The issue here seems to be specifically that it's a Lisp with dynamic scoping, which allows the statement I quoted in another comment to hold:

> "[calling a procedure] acts to insert all lines of the named procedure into the executing program at the point where the call occurred"

But that notoriously has its own issues - the various variants of the funarg problem, which were essentially solved by switching to lexical scope.


What part? It's confusingly explained but this sounds like how nearly every other language behaves.


This:

> this acts to insert all lines of the named procedure into the executing program at the point where the call occurred

...is quite dubious, perhaps it works in Logo, but in many languages it would raise scoping issues at the very least. Procedures calls are not in general the equivalent of textually cutting and pasting the procedure's code. Given that Logo has dynamic scoping, perhaps it works - but that's an issue in itself, dynamic scoping is hard to reason about in general.


In a brace language you paste the bracers as well and it works, as long as all names are fully qualified and you ignore visibility restrictions.


Aside from the dynamic scope issue I mentioned (which someone else has expanded on), this doesn't work for languages that support closures. "Fully qualifying" names doesn't help there. And OO languages would have similar issues for much the same reason.

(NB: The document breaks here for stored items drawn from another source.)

According to DFT-r2SCAN, MnAu₃Zn₄ in I4/mmm has a sizes of spin moments (with spin-orbit coupling, Mn) of 4.02 μB and a net spin moment (with spin-orbit coupling) of 4.14 μB per formula unit.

Computed values

Hf3N [P6322]
functional: r2SCAN meta-GGA
average imaginary part of the interband relative permittivity (800–2500 nm): 37

ScZr3P4 [P2/c, No. 13]
functional: r2SCAN meta-GGA
ε″ (interband, 0.5 eV): 55
ε″ (interband, 0.75 eV): 17
ε″ (interband, 1 eV): 11
ε″ (interband, 1.25 eV): 8.1
ε″ (interband, 1.5 eV): 7.0
ε″ (interband, 2 eV): 7.8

1. Ga3Al3N4As2 in Pmm2, no. 25, -1% [010] uniaxial strain: DFT (r2SCAN) density of states within about 0.4 eV of the Fermi level 0.098 states/eV per atom, energy relative to the unstrained cell 0.608 meV/atom, uniaxial stress, positive in tension -1.299 GPa
2. spinel GeFe2O4, under 3 GPa: DFT-PBE density of states within about 0.4 eV of the Fermi level 0.472 states/eV per atom, spin polarisation near the Fermi level -98.87 %, largest spin moment on one atom 3.401 μB; vs expt.: GeFe2O4 (Fd-3m): ordered moment 3 μB (for Fe, give or take 0.1, in a non-coplanar order with six propagation vectors, by neutron diffraction, on a single crystal)
3. Hf3Si3P8 in Imm2, no. 44: DFT (r2SCAN) density of states within about 0.4 eV of the Fermi level 0.276 states/eV per atom
4. Ta6CAsN4 in Pm, no. 6: revPBE density of states within about 0.4 eV of the Fermi level 0.206 states/eV per atom
5. CoNi4Si10 in I4/mmm, no. 139, +1% biaxial (001) strain at constant perpendicular cell length: DFT-PBEsol density of states within about 0.4 eV of the Fermi level 0.242 states/eV per atom, energy relative to the unstrained cell 2.717 meV/atom, mean in-plane stress, positive in tension 3.331 GPa
6. In2NAs in P3m1, no. 156: DFT-PBEsol density of states within about 0.4 eV of the Fermi level 0.158 states/eV per atom
7. NbSi5C6 in P3m1, +0.8% biaxial strain in the (0001) plane: DFT-PBE density of states within about 0.4 eV of the Fermi level 0.193 states/eV per atom
8. CrTiCN in Cm, no. 8: DFT (r2SCAN) density of states within about 0.4 eV of the Fermi level 0.155 states/eV per atom, largest spin moment on one atom 2.300 μB
9. HfZr2N3 in C2/m, no. 12: TPSS density of states within about 0.4 eV of the Fermi level 0.323 states/eV per atom
10. AlBP2 in P-6m2: rev-vdW-DF2 density of states within about 0.4 eV of the Fermi level 0.291 states/eV per atom
11. InCuO in Pma2, no. 28: r2SCAN+rVV10 density of states within about 0.4 eV of the Fermi level 0.165 states/eV per atom
12. NaPb5 in P-42_1m, no. 113, with the lattice vectors of NaSn5: DFT-PBEsol density of states within about 0.4 eV of the Fermi level 0.469 states/eV per atom
13. CSi2 in P3m1, no. 156: MS2 density of states within about 0.4 eV of the Fermi level 0.137 states/eV per atom
14. Ti8C5 in R-3m, +0.5% biaxial strain in the (0001) plane: DFT-PBEsol density of states within about 0.4 eV of the Fermi level 0.490 states/eV per atom, energy relative to the unstrained cell 0.804 meV/atom, mean in-plane stress, positive in tension 2.111 GPa
15. TiNbCN in Cm, no. 8, (001) plane strained biaxially by -1.5%: DFT-PBEsol density of states within about 0.4 eV of the Fermi level 0.331 states/eV per atom, energy relative to the unstrained cell 8.866 meV/atom, mean in-plane stress, positive in tension -9.316 GPa
16. TiZr2Si in R-3m, no. 166: DFT-PBE (remark: not the ground state) density of states within about 0.4 eV of the Fermi level 1.105 states/eV per atom, largest spin moment on one atom 0.917 μB
17. WNbAl10 in P312, -2% uniaxial strain along [0001]: DFT (r2SCAN) (remark: doubtful) density of states within about 0.4 eV of the Fermi level 0.272 states/eV per atom
18. Zr4Nb3N7 in C2/m, no. 12: DFT (r2SCAN) density of states within about 0.4 eV of the Fermi level 0.307 states/eV per atom
19. HfZrTaN3 in P3m1, at 5 GPa: DFT-PBE density of states within about 0.4 eV of the Fermi level 0.359 states/eV per atom
20. klockmannite CuSe in P6_3/mmc, no. 194, initial structure: P63/mmc: PBE+D3 density of states within about 0.4 eV of the Fermi level 0.370 states/eV per atom
21. rutile WO2 in P42/mnm: WC (remark: doubtful) density of states within about 0.4 eV of the Fermi level 0.261 states/eV per atom
22. Sr2HfRuO6 in P4/mbm, no. 127: DFT-PBE density of states within about 0.4 eV of the Fermi level 0.382 states/eV per atom
23. HfZr4NbN6 in Cm, no. 8: DFT (r2SCAN) density of states within about 0.4 eV of the Fermi level 0.340 states/eV per atom
24. Hf3SnSe8 in P-3m1, no. 164, with the lattice vectors of Hf3SnS8: r2SCAN+rVV10 density of states within about 0.4 eV of the Fermi level 0.091 states/eV per atom
25. Ba2Fe4S3Se3 in Amm2: optB88-vdW (remark: doubtful) density of states within about 0.4 eV of the Fermi level 0.662 states/eV per atom
26. Fe3CoPdNi7 in Pmm2, no. 25, (001) plane strained biaxially by -0.75%: DFT-PBEsol density of states within about 0.4 eV of the Fermi level 0.832 states/eV per atom, spin polarisation near the Fermi level -56.25 %, largest spin moment on one atom 2.920 μB, energy relative to the unstrained cell 1.180 meV/atom, mean in-plane stress, positive in tension -2.140 GPa
27. NbMoSSe3 in P3m1, no. 156: rev-vdW-DF2 density of states within about 0.4 eV of the Fermi level 0.419 states/eV per atom
28. Hf3Ta2NbC6 in C2/m, no. 12: DFT-PBE density of states within about 0.4 eV of the Fermi level 0.284 states/eV per atom
29. GaB3N2P2 in Cm, no. 8, (001) plane strained biaxially by +2%: PBE+D3(BJ) density of states within about 0.4 eV of the Fermi level 0.098 states/eV per atom, mean in-plane stress, positive in tension 5.941 GPa
30. Zr2TiMoS8 in P2/m: rev-vdW-DF2 density of states within about 0.4 eV of the Fermi level 0.404 states/eV per atom
31. Cd6SnSe7 in I4/mmm, no. 139: rev-vdW-DF2 (remark: doubtful) density of states within about 0.4 eV of the Fermi level 0.148 states/eV per atom
32. HfMoTi2O8 in Cmmm: DFT-PBE density of states within about 0.4 eV of the Fermi level 0.302 states/eV per atom, spin polarisation near the Fermi level 63.29 %, largest spin moment on one atom 1.247 μB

Computed values

At the PET-OMAD-S (machine-learned potential) level, BeCd4Te5 (I-4) (at a pressure of 2 GPa) shows a V/N of 30 Å³/atom.

At the DFT (r2SCAN) level, half-Heusler MgCuSb (remark: doubtful) shows a dimensionless electron–phonon coupling λ_el-ph of 0.112 and an average distance an electron travels between collisions at 300 K of 24.64 nm.

According to DFT (PBEsol), BiSAt (P2_1/m) has a formation energy from the elements of -0.5 eV per atom.

At the hybrid DFT (HSE06) level, La3Y3InGa2Ge3 (C2) (biaxially strained by +3% in the (001) plane, cell otherwise fixed) shows a theoretical band gap E_g of 0.0 eV.

At the N12 level, Ag7Sn (Fm-3m) (+1.5% biaxial strain in the (111) plane) shows a min. optical phonon freq. at Γ (imag. as negative) of 62.82 1/cm.

According to r2SCAN+D3(BJ), ScZnAlO4 (Imma) has a V/N of 11 Å³/atom.

According to evGW0@r2SCAN, Y2In2GaN5 (R-3m) ((10-10)-plane biaxial strain: -0.75%) has a theoretical band gap E_g of 2.0 eV.

At the DFT (PBEsol) level, AuGaSTe (Cc) shows a ⟨ε_∞⟩ of 10.67 and a long-wavelength index of refraction (isotropic average) of 3.266.

According to DSH, Tl2LiYI6 (Fm-3m) has a theoretical minimum direct energy gap of 4.237 eV.

According to DFT (PBEsol), wurtzite zinc monosulfide (under +3% shear between [0001] and [11-20]) has an E(ε) − E(0) of 1.527 meV atom⁻¹ and a shear stress of 0.850 GPa.

At the PET-OMat-S (machine-learned potential) level, Hf2MnPd (Fm-3m) (remark: without LO-TO splitting) shows a highest optical phonon frequency at Γ of 170 1/cm.

According to DFT-LDA, Hg2SeTe (R3m) has a V/N of 25 Å³/atom.

At the DFT (r2SCAN) level, CrB-type YGe (uniaxial ε_[100] = -3.6%, ε_⊥ = 0) (remark: doubtful) shows an E(ε) − E(0) of 15.80 meV atom⁻¹.

At the DFT (r2SCAN) level, rock-salt zinc monoxide (Fm-3m) (+0.75% [001] uniaxial strain) shows an E(ε) − E(0) of 0.234 meV atom⁻¹ and an applied uniaxial stress (σ > 0 for tension) of 0.982 GPa.

At the DFT (r2SCAN) level, Os3As2 (P-3m1) shows a formation energy from the elements of 0.4 eV per atom.

According to hybrid DFT (HSE06), La2PtNiN (P4/mmm) has an elastic stiffness coefficient c33 of 231.9 GPa, an elastic stiffness coefficient c44 of 24.47 GPa, a VRH Poisson's ratio of 0.334, a polycrystalline longitudinal sound velocity of 4.238 km/s, a polycrystalline transverse sound velocity of 2.117 km/s and a θ_D from elastic constants of 262.0 K.

According to DFT (r2SCAN), Ba2LaNbO6 (C2/m) (-1% uniaxial strain along [010]) (remark: without LO-TO splitting) has a highest optical phonon frequency at Γ of 767 1/cm.

At the MACE-MPA-0 (machine-learned potential) level, Ga3BN2P2 (P-4m2) shows a shear modulus (VRH average) of 51.74 GPa, a Hill-averaged Young's modulus of 130.9 GPa, an elastic stiffness coefficient c11 of 159.9 GPa, an elastic stiffness coefficient c12 of 35.54 GPa, an elastic stiffness coefficient c13 of 72.63 GPa and an elastic stiffness coefficient c33 of 160.9 GPa.

At the BEEF-vdW level, Cd2SnGeAs4 (I-4) shows a highest phonon frequency at q = 0 for the cell used in the calculation of 232.4 1/cm.

As measured, unstrained MnPt3 (Pm-3m) has an ordered moment of 3.72 μB (for Mn, Mn site, incompletely ordered alloy, polarized neutron diffraction). At the OFR2 level, L12 MnPt3 ((111)-plane biaxial strain: +1%) shows an average DOS within approximately ±0.2 eV of the Fermi level of 0.776 states/eV per atom, an average Fermi velocity of 4.259 10⁵ m/s, a spin polarisation near the Fermi level of 20.41 %, a maximum atom-resolved spin moment of 3.882 μ_B, an E(ε) − E(0) of 3.349 meV atom⁻¹ and a mean in-plane stress (negative in compression) of 3.926 GPa.

According to DFT (PBEsol), SnGe2SiS8 (P-4) has a formation energy from the elements of -0.4 eV per atom.

At the SevenNet-0 (machine-learned potential) level, Pb2SnF8 (C2/m) shows a min. optical phonon freq. at Γ (imag. as negative) of 53.86 1/cm.

At the DFT (r2SCAN) level, EuMoCoP2 (I-4m2) (in the EuFeCoP2 lattice) shows a min. optical phonon freq. at Γ (imag. as negative) of 118.3 1/cm.

At the DFT (PBEsol) level, LaTlSe2 (R-3m) shows a bulk modulus B of 40 GPa.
compound; system; theory; remark; result
amorphous indium-gallium oxide (1:1 In:Ga); "O atom (bonded to 2 In and 1 Ga; 2.86 Å from the defect) at interstitial H (charge -1; as H on metal; nearest metals In at 1.7 Å, In at 2.0 Å, Ga at 3.2 Å, Ga at 3.5 Å and In at 3.5 Å)"; LAK on r2SCAN geometries; "such values missed their lab check; a learned potential made the glass; usually not the lowest form at this charge; includes a lasting rearrangement of the glass"; C_Q(¹⁷O) 4.45 MHz
amorphous In-Ga-Zn oxide (In:Ga:Zn = 3:1:2); O atom (bonded to 2 In and 2 Zn at 1.96 to 2.14 Å), defect-free, quenched sample 5; LAK on r2SCAN geometries; "such values missed their lab check; a learned potential made the glass"; C_Q(¹⁷O) -2.13 MHz
amorphous multicomponent oxide with In, Ga and Zn cations in a mole ratio of 2:1:2; "O atom (bonded to 2 Ga and 1 Zn; 3.02 Å from the defect) at an O vacancy holding two H (charge 0; as two H on metals; the missing O was bonded to 1 In, 1 Ga and 2 Zn; nearest metals Zn at 2.0 Å, Zn at 2.0 Å, Ga at 2.5 Å, In at 2.8 Å and Zn at 3.1 Å)"; r2SCAN meta-GGA; "such values missed their lab check; a learned potential made the glass; includes a lasting rearrangement of the glass"; "C_Q(¹⁷O) 5.80 MHz; asymmetry parameter of the nuclear quadrupole interaction 0.37"
amorphous InGaZnO4 of low density (5.24 g/cm³); O atom (bonded to 1 In and 2 Ga at 1.85 to 2.24 Å), defect-free, quenched sample 7; HSE06 on r2SCAN geometries; "such values missed their lab check; a learned potential made the glass"; C_Q(¹⁷O) 5.22 MHz
amorphous multicomponent oxide with In, Ga and Zn cations in a mole ratio of 4:2:3; "O atom (bonded to 2 In and 2 Zn; 3.64 Å from the defect) at interstitial H (charge +1; as a hydroxyl; nearest metals Zn at 2.5 Å, In at 2.6 Å, Ga at 2.6 Å, In at 3.3 Å and Ga at 3.4 Å)"; r2SCAN meta-GGA; "such values missed their lab check; a learned potential made the glass; includes a lasting rearrangement of the glass"; "C_Q(¹⁷O) -2.60 MHz; asymmetry parameter of the nuclear quadrupole interaction 0.08"
amorphous In-Zn oxide (In:Zn = 1:5); "O atom (bonded to 1 In and 2 Zn; 3.24 Å from the defect) at an O vacancy holding one H (charge -1; as H on metal; the missing O was bonded to 3 In; nearest metals In at 2.1 Å, In at 2.1 Å, In at 2.3 Å, In at 3.5 Å and Zn at 3.5 Å)"; HSE06 on r2SCAN geometries; "such values missed their lab check; a learned potential made the glass; it may ionize in a larger cell; metals trap two of the electrons, and in HSE06 such forms are almost never as stable as charge +1"; C_Q(¹⁷O) 4.05 MHz
amorphous In-Ga-Zn oxide (In:Ga:Zn = 3:1:1); "O atom (bonded to 4 In; 2.82 Å from the defect) at an O vacancy (charge 0; the missing O was bonded to 3 In; nearest metals In at 1.9 Å, In at 1.9 Å, In at 2.0 Å, Ga at 3.5 Å and In at 3.8 Å)"; HSE06 on r2SCAN geometries; "such values missed their lab check; a learned potential made the glass"; C_Q(¹⁷O) -3.18 MHz
amorphous Ga-Zn oxide (Ga:Zn = 1:2); "O atom (bonded to 2 Ga and 1 Zn; 3.17 Å from the defect) at interstitial H (charge +1; as a hydroxyl; nearest metals Zn at 2.3 Å, Zn at 2.4 Å, Ga at 2.5 Å, Zn at 2.5 Å and Zn at 2.6 Å)"; LAK on r2SCAN geometries; "such values missed their lab check; a learned potential made the glass"; C_Q(¹⁷O) 5.42 MHz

Computed values

Task: estimate the PBEsol result for NbNiTe$_{5}$ [Cmcm] (r2SCAN structure, axes a < b < c) (remark: without dispersion, so weakly bound layers or chains may lie too far apart).
Answer: ballistic conductance per unit area across the (111) plane 0.275 ×10¹⁵ S/m²

Q: What does HSE06 give for Hf9Ni11 [I4/m] (r2SCAN structure)?
A: The ballistic conductance per unit area across the (001) plane is 0.305 ×10¹⁵ S/m², the ballistic conductance per unit area across the (100) plane is 0.294 ×10¹⁵ S/m², the ballistic conductance per unit area across the (110) plane is 0.291 ×10¹⁵ S/m², the ballistic conductance per unit area across the (101) plane is 0.312 ×10¹⁵ S/m² and the ballistic conductance per unit area across the (111) plane is 0.309 ×10¹⁵ S/m².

We ran LDA on CuIn₄ (space group Ccce) (remark: doubtful: it includes the strain energy of another functional's geometry) and found that its energy of formation is 0.0 eV per atom. We ran PBE on N-site C (site 1 of 3) in ordered Hf₀.₄Zr₀.₆N (space group C2/m) (10% C substitution) and found that its lattice constant a is 10.79 Å, its lattice constant b is 3.236 Å, its lattice constant c is 7.944 Å, its mean distance from the doped site to its 6 nearest neighbours is 2.272 Å and its change in volume per atom is 0.798 %. We ran PBE+D2 on the (110) B2 CoAl surface (18.1 Å thick film) and found that its density of states within about 0.2 eV of the Fermi level is 0.470 states/eV per atom. We ran PBE+D4 on ordered In₀.₅Al₁.₅O₃ (space group R3) and found that its computed widest gap near the Fermi level is 3.731 eV and its computed gap between filled and empty levels is 3.731 eV. When In-site Cd (4-fold site) in KAu₄In₆ (space group P-6m2) (16.7% Cd substitution) is calculated with r2SCAN, the lattice constant a is 8.160 Å, the lattice constant c is 4.447 Å, the mean distance from the doped site to its 4 nearest neighbours is 2.908 Å and the change in volume per atom is -0.391 %. When a neutral Te-on-Bi antisite (site 1 of 3) in BiSbTe₂ (space group P3m1) (supercell of 36 atoms) is calculated with PBE+D3(BJ) (remark: doubtful), the net spin moment of the cell is 0.194 μB and the largest spin moment on one atom is 0.023 μB. When the (010) marcasite FeTe₂ surface (space group Pnnm) (15.6 Å thick film) is calculated with LDA (remark: doubtful), the density of states within about 0.2 eV of the Fermi level is 0.758 states/eV per atom. When Pt₂NiTe₃ (space group C2/m) is calculated with PBEsol, the density of states within about 0.4 eV of the Fermi level is 0.504 states/eV per atom. When the (001) orthorhombic CaCl₂ surface (space group Pnnm) (4.1 Å thick film) is calculated with PBEsol, the computed band gap is 5.6 eV. Experiment gives bulk CaCl2 (Pnnm) a band gap of 10.5 eV (single crystal, XPS and quantum yield). We ran SevenNet-0 (machine-learned potential) on ordered LiTa₀.₅Nb₀.₅O₃ (space group R3) and found that its volume is 11 Å³ per atom. We ran PET-OMat-S (machine-learned potential) on BaAg2TiS4 (space group I222) and found that its shear modulus (Hill average) is 14.26 GPa, its Young's modulus (Hill average) is 37.74 GPa, its Poisson's ratio (Hill average) is 0.323, its longitudinal speed of sound in a polycrystal is 3.501 km/s, its transverse speed of sound in a polycrystal is 1.791 km/s and its elastic Debye temperature is 205.1 K. When a neutral Ga vacancy defect in GaBP₂ (space group R3m) (28-atom supercell, referenced to the pure elements) is calculated with LDA (remark: doubtful: it includes the strain energy of another functional's geometry), the defect formation energy is 2.0 eV. When a neutral Al-on-P antisite in In₂AlPAs₂ (space group Cm) (supercell of 36 atoms) is calculated with PBE (remark: doubtful), the net spin moment of the cell is 0.245 μB and the largest spin moment on one atom is 0.017 μB. When Hf₂ZrS₄Se₂ (space group Cm) is calculated with PBE+D3(BJ), the volume is 23 Å³ per atom. We ran optB86b-vdW on a sheet of 3R-MoSSe (space group R3m) (1 layer) (remark: doubtful) and found that its electron affinity is 3.8 eV. We ran HSE06@PBE on the (11-20) wurtzite LiCl surface (13.7 Å thick film) and found that its computed smallest direct gap is 7.114 eV. In the lab, bulk LiCl (Fm-3m) shows a band gap of 9.4 eV.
DFT results

With r2SCAN, we obtain for CaB2O4 [P63] a formation energy of -2.89 eV/atom. In experiments on CaB2O4 (Pbcn), the formation enthalpy is -2022.1 kJ/mol (298 K).

With r2SCAN, we obtain for triclinic Zn₂HfGeO₆ [P1̄] a formation energy of -2.30 eV/atom.

Calculations on BaFeTe3 [P1] with r2SCAN yield a formation energy of -0.86 eV/atom.

Calculations on monoclinic NiW₂O₇ [C2/m] with r2SCAN+U+rVV10 yield a formation energy of -1.76 eV/atom.

Calculations on monoclinic SrTiF₆ [P2/c] with r2SCAN yield a formation energy of -3.93 eV/atom.

With r2SCAN, we obtain for orthorhombic NbRuIn₂Sn₃ [Pmm2] a formation energy of -0.07 eV/atom.

Calculations on orthorhombic Ga₂HfO₅ [Pnnm] with r2SCAN yield a formation energy of -2.63 eV/atom.

With r2SCAN+U, we obtain for HfV4O6 [P-31m] a formation energy of -2.53 eV/atom.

Simulation summary

4H-CSi, Fe substituting for Si, polytype 4H, site Si_h, q = +1, unpaired electrons: 1, N_def = 1E20 cm^-3, carrier scattering excluded, direction-averaged by r²SCAN + T-matrix and Boltzmann transport (remark: this method missed its lab check on dopants that give free carriers; leaves out scattering by the defect's spin or reorientation) -> lattice thermal conductivity at room temperature with defect scattering from the mass difference only 283 W/(m K)
β-N₄Si₃, Ta substituting for Si, q = +1, defect density 1×10²⁰ cm⁻³, without phonon-carrier scattering, orientational average by PBEsol (partly with r²SCAN force constants) + T-matrix and Boltzmann transport (remark: the same calculation in r2SCAN missed its lab check on dopants that give free carriers; the defect's scattering is probably a little low; this method makes the pure crystal's conductivity far too high) -> lattice thermal conductivity at room temperature with defect scattering from force-constant changes only 94.9 W/(m K)
wurtzite GaN, Al in an interstitial position, q = +3, defect density 1×10²⁰ cm⁻³, without phonon-carrier scattering, orientational average by r²SCAN + T-matrix and Boltzmann transport (remark: this method missed its lab check on dopants that give free carriers; the defect's scattering is probably a little low) -> κL (300 K, massless defect, IFC perturbation only) 77.6 W/(m K)
zinc blende BP [F4̄3m, No. 216], Y substituting for B, charge q = 0, with off-site relaxation of Y by PBEsol (partly with r²SCAN force constants) + T-matrix and Boltzmann transport (remark: the same calculation in r2SCAN missed its lab check; may not be converged in the phonon mesh; rough, as it's largely extrapolated to long waves; from a small supercell, whose images affect the defect strongly) -> lattice part of the thermal conductivity at room temperature with 1 × 10²¹ defects per cm³ 30.7 W/(m K)
ZB AsGa, Ba substituting for Ga, charge state -1, off-center Ba, free-carrier scattering neglected, defect concentration 1×10²⁰ cm⁻³ by r²SCAN + T-matrix and Boltzmann transport (remark: this method missed its lab check on dopants that give free carriers; rough, as an atom is too loosely held to be harmonic) -> lattice thermal conductivity at room temperature with defect scattering from the mass difference only 32.4 W/(m K)
zinc blende AlAs, vanadium substituting for Al, charge-neutral, N↑ − N↓ = 2 by r²SCAN + T-matrix and Boltzmann transport (remark: this method missed its lab check; leaves out scattering by the defect's spin or reorientation) -> κ_lat(300 K) at a defect concentration of 1×10¹⁷ cm⁻³ 100 W/(m K), phononic thermal conductivity at room temperature with 1 × 10¹⁸ defects per cubic centimeter 99.4 W/(m K), κ_lat(300 K) at a defect concentration of 1×10¹⁹ cm⁻³ 90.6 W/(m K), κL at room temperature with 1 × 10²⁰ defects/cm³ 56.9 W/(m K), lattice part of the thermal conductivity at room temperature with 1 × 10²¹ defects per cm³ 23.5 W/(m K)
wurtzite AlN [P63mc], interstitial As, charge -1, no free-carrier scattering, averaged over directions by PBEsol (partly with r²SCAN force constants) + T-matrix and Boltzmann transport (remark: the same calculation in r2SCAN missed its lab check on dopants that give free carriers; the defect's scattering is probably a little low; rough, as it's largely extrapolated to long waves; rough, as an atom is too loosely held to be harmonic) -> lattice part of the thermal conductivity at room temperature with 1 × 10²¹ defects per cm³ 14.3 W/(m K)
zinc-blende GeSi [F-43m], Ni on Ge's site, ordered model, neutral by PBEsol (partly with r²SCAN force constants) + T-matrix and Boltzmann transport (remark: the same calculation in r2SCAN missed its lab check; rough, as it's largely extrapolated to long waves; rough, as its electronic state depends on the k-points; the real, disordered material conducts heat much less well; the force constants are rough) -> lattice part of the thermal conductivity at room temperature with 1 × 10²¹ defects per cm³ 7.31 W/(m K)
diamond cubic Si, substitutional Co dopant, 1E20 defects/cc, defect charge +1, free-carrier scattering off by r²SCAN + T-matrix and Boltzmann transport (remark: this method missed its lab check on dopants that give free carriers) -> lattice thermal conductivity at room temperature with defect scattering from the mass difference only 120 W/(m K), lattice thermal conductivity at room temperature with defect scattering from force-constant changes only 111 W/(m K)
C [Fd-3m], Ni on C's site, charge -1, 3 unpaired electrons, no free-carrier scattering, 1e20 defects/cm³ by PBEsol (partly with r²SCAN force constants) + T-matrix and Boltzmann transport (remark: the same calculation in r2SCAN missed its lab check on dopants that give free carriers; leaves out scattering by the defect's spin or reorientation; from a small supercell, whose images affect the defect strongly) -> LTC at room temperature with a 20 nm boundary MFP 64.6 W/(m K), LTC at room temperature with a 100 nm boundary MFP 175 W/(m K), LTC at room temperature with a 1000 nm boundary MFP 335 W/(m K)
monoclinic Ga₂O₃, As substituting for Ga, octahedral Ga site, +2 charge state, free-carrier scattering neglected, defect concentration 1×10²⁰ cm⁻³, directionally averaged by HSE06 (partly with r²SCAN force constants) + T-matrix and Boltzmann transport (remark: the same calculation in r2SCAN missed its lab check on dopants that give free carriers) -> lattice thermal conductivity at room temperature with defect scattering from the mass difference only 16.2 W/(m K)
zinc blende AlSb, Zn substituting for Al, 1E20 defects/cc, defect charge -1, free-carrier scattering off by PBEsol (partly with r²SCAN force constants) + T-matrix and Boltzmann transport (remark: the same calculation in r2SCAN missed its lab check on dopants that give free carriers; the defect's scattering is probably a little low) -> LTC at room temperature with a 20 nm boundary MFP 4.30 W/(m K), LTC at room temperature with a 100 nm boundary MFP 9.45 W/(m K), LTC at room temperature with a 1000 nm boundary MFP 19.0 W/(m K)
wurtzite InN [P6₃mc, No. 186], Ga substituting for In, charge state 0, defect concentration 1×10²⁰ cm⁻³, orientational average by HSE06 (partly with r²SCAN force constants) + T-matrix and Boltzmann transport (remark: the same calculation in r2SCAN missed its lab check) -> LTC at room temperature with a 20 nm boundary MFP 11.2 W/(m K), LTC at room temperature with a 100 nm boundary MFP 25.9 W/(m K), LTC at room temperature with a 1000 nm boundary MFP 52.3 W/(m K)
c-BN, Ta substituting for B, charge state 0, 2 unpaired spins, defect concentration 1e20 cm⁻³ by HSE06 (partly with r²SCAN force constants) + T-matrix and Boltzmann transport (remark: the same calculation in r2SCAN missed its lab check; leaves out scattering by the defect's spin or reorientation; the force constants are rough) -> LTC at room temperature with a 20 nm boundary MFP 56.3 W/(m K), LTC at room temperature with a 100 nm boundary MFP 136 W/(m K), LTC at room temperature with a 1000 nm boundary MFP 234 W/(m K)
c-AsB, O in an interstitial position, zero net charge by PBEsol (partly with r²SCAN force constants) + T-matrix and Boltzmann transport (remark: the same calculation in r2SCAN missed its lab check; from a small supercell, whose images affect the defect strongly; rough, as an atom is too loosely held to be harmonic) -> κ_lat(300 K) at a defect concentration of 1×10¹⁷ cm⁻³ 1240 W/(m K), phononic thermal conductivity at room temperature with 1 × 10¹⁸ defects per cubic centimeter 1140 W/(m K), κ_lat(300 K) at a defect concentration of 1×10¹⁹ cm⁻³ 680 W/(m K), κL at room temperature with 1 × 10²⁰ defects/cm³ 214 W/(m K), lattice part of the thermal conductivity at room temperature with 1 × 10²¹ defects per cm³ 78.2 W/(m K)
ZnInGaO4 [R3m], Al on Ga's site, ordered model, neutral, 1e20 defects/cm³, averaged over directions by HSE06 (partly with r²SCAN force constants) + T-matrix and Boltzmann transport (remark: the same calculation in r2SCAN missed its lab check; the real, disordered material conducts heat much less well) -> lattice thermal conductivity at room temperature with defect scattering from the mass difference only 24.8 W/(m K), lattice thermal conductivity at room temperature with defect scattering from force-constant changes only 25.2 W/(m K)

Most programming languages today don't have dynamic scoping. Here's something you could do in a language that had it.

  print_x() {
      print(x);
  }

  foo(msg) {
      let x = msg;
      print_x();
  }

  main() {
      let x = "Hello!";
      print_x();
      foo("Goodbye!");
      print_x();
  }
In a language with dynamic scoping, this would print:

  Hello!
  Goodbye!
  Hello!
With lexical scoping, most dynamically scoped code would either be a compilation error, or it wouldn't work. In this case, the language would complain that x wasn't defined in the scope of "print_x()". With lexical scope, you'd have to make x a global variable, and then the function foo() would just be equivalent to calling print_x().


... or simply that the LOGO language syntax and choice of commands is confusing? Without formal explanation, how surprising is it really that a child would assume that STOP mean stop?

I'd bet that if LOGO had used RETURN, like many other languages, then the children's reasoning would be likely be more accurate. Or go the other way and make them tell you what this or that brainfuck[1] program does. So, to me, this research says more about LOGO choices than anything.

[1] https://esolangs.org/wiki/Brainfuck


But STOP does mean stop. Stop executing this subroutine.

If the program were instead (as a set of commands for a person, not a turtle) START WALKING; STOP; START CLAPPING; STOP; ... any child would understand what was intended. It would be more confusing if the first STOP here meant "stop all program execution, never proceed to the next step".

So the problem isn't STOP, it's the fact that there's more program to execute, hidden in the call stack.


This paper also appears in the 1989 book Studying the Novice Programmer (edited by Soloway and Spohrer). When I was looking into programming education research in the '00s this was still being suggested as a source for important experimental results, does anyone have a recommendation for a modern survey or textbook?